By and large, however, the movie killer dolls all derive from their two progenitors, Hugo from Dead of Night and Talky Tina from The Twilight Zone. There is one notable exception, namely the character who gave his name to the Child's Play franchise: Chucky. The most famous doll in horror cinema is not only practically responsible for the survival of the subgenre, but his entire franchise (which includes eight films and a TV series released between 1988 and 2021) is a testament to the modernization of costumes that James Wan's films would later erase. Chucky's iconic costume, in fact, is a childlike dungaree worn with a colorful striped long sleeve, a very 1980s look; but as the franchise progressed in the 1990s other characters were added to Chucky: first Tiffany, Chucky's "wife" who sports gothic and provocative outfits keeping with the late 1990s goth aesthetic of velvet chokers and black leather jackets worn alongside a wedding dress in Bride of Chucky; then there is the pivotal character of Glen/Glenda, Chucky's genderfluid offspring (we won't go into the full plot of the film) who as early as 2004 was saying onscreen: «Sometimes I feel like a boy. Sometimes I feel like a girl. Can I be both?» Glen/Glenda's genderfluid outfit has a pale androgynous face, short hair, and a total black look worn under a purple T-shirt.

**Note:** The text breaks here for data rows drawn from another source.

DFT results

| formula | symmetry | system | functional | remark | interaction energy of the pair (negative for attraction) [eV] |
|---|---|---|---|---|---|
| Na10Pd5S9O | P1 | far pair | PBEsol | doubtful: the reference from which the result counts may be unsound | -0.095 |
| SnIn6P4As2Sb | C2, no. 5 | two widely spaced dopants | optB86b-vdW | doubtful: it includes the strain energy of another functional's geometry | 0.048 |
| Ru4SeCl9Br2 | P1 | middle pair | HSE06+D3(BJ) | doubtful: it includes the strain energy of another functional's geometry | 0.178 |
| PdFe7B4 | Amm2, no. 38 | two widely spaced dopants | SevenNet-0 (machine-learned potential) | - | -0.289 |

- lanthanum tantalum niobium oxide La$_{2}$TaNbO$_{8}$ (P2), Zr replacing La (Zr$_{La}$) (site 1 of 2), sublattice concentration 1/4: GAM (remark: doubtful) substitution energy 2.90 eV
- rock-salt InP, Ti replacing In (Ti$_{In}$), sublattice concentration 1/16: DFT-PBEsol substitution energy -1.44 eV
- La$_{2}$Ni$_{2}$GeAs (P$\bar{6}$m2), Al replacing Ge (Al$_{Ge}$), sublattice concentration 1/4: r²SCAN+rVV10 (remark: doubtful: it includes the strain energy of another functional's geometry) substitution energy 1.37 eV
- wolframite-type ScTaO$_{4}$, Cu replacing Sc (Cu$_{Sc}$), sublattice concentration 1/4: DFT-PBEsol substitution energy 9.18 eV
- MoSn$_{3}$S$_{4}$Te$_{4}$ (Cm), Se replacing Te (Se$_{Te}$) (4-fold site), sublattice concentration 1/8: DFT-PBEsol substitution energy -0.38 eV
- 4Hc-TaSe$_{2}$, Sn replacing Ta (Sn$_{Ta}$) (site 1 of 2), sublattice concentration 1/12: optB88-vdW (remark: doubtful: it includes the strain energy of another functional's geometry) substitution energy 3.52 eV
- CuAlSTe (Cc), Se replacing Te (Se$_{Te}$), sublattice concentration 1/10: DFT-PBEsol substitution energy -0.64 eV
- BaIr2RhGa4 (R-3m), Pt substituting for Ir, 1 in 8: rMS-RPBEl (remark: doubtful: it includes the strain energy of another functional's geometry) substitution energy -0.76 eV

Beyond the progressivism of the Child's Play franchise, which is more unintentionally the result of a sensationalist and hyper-humorous script than of genuine social engagement, the subgenre of killer dolls in cinema is based on false expectations. In other words, creepy dolls are disturbing precisely because their looks are so old-fashioned and therefore in theory tender and reassuring but slightly out of phase with our reality and therefore uncanny or creepy. The case of M3GAN is the latest proof of this - but with something more. As Gen Z's first true killer doll, and especially as another modern monster, the Babadook, before her, M3GAN has also become an icon for the LGBTQ+ community (iconicity confirmed by an SNL sketch with Aubrey Plaza who ironically stars in the 2019 reboot of Child's Play) thanks to her attitude and especially her looks that, rather than creepily Victorian, are opulent: cashmere shrugs, designer glasses, satin bows, and a cascade of golden waves. Her wardrobe has been compared to that of the likes of Blair Waldorf and Regina George, her cool boldness has made her endless material for all sorts of memes, and as for her looks, apparently, we will see new ones very soon, as a sequel has already been announced for January 2025.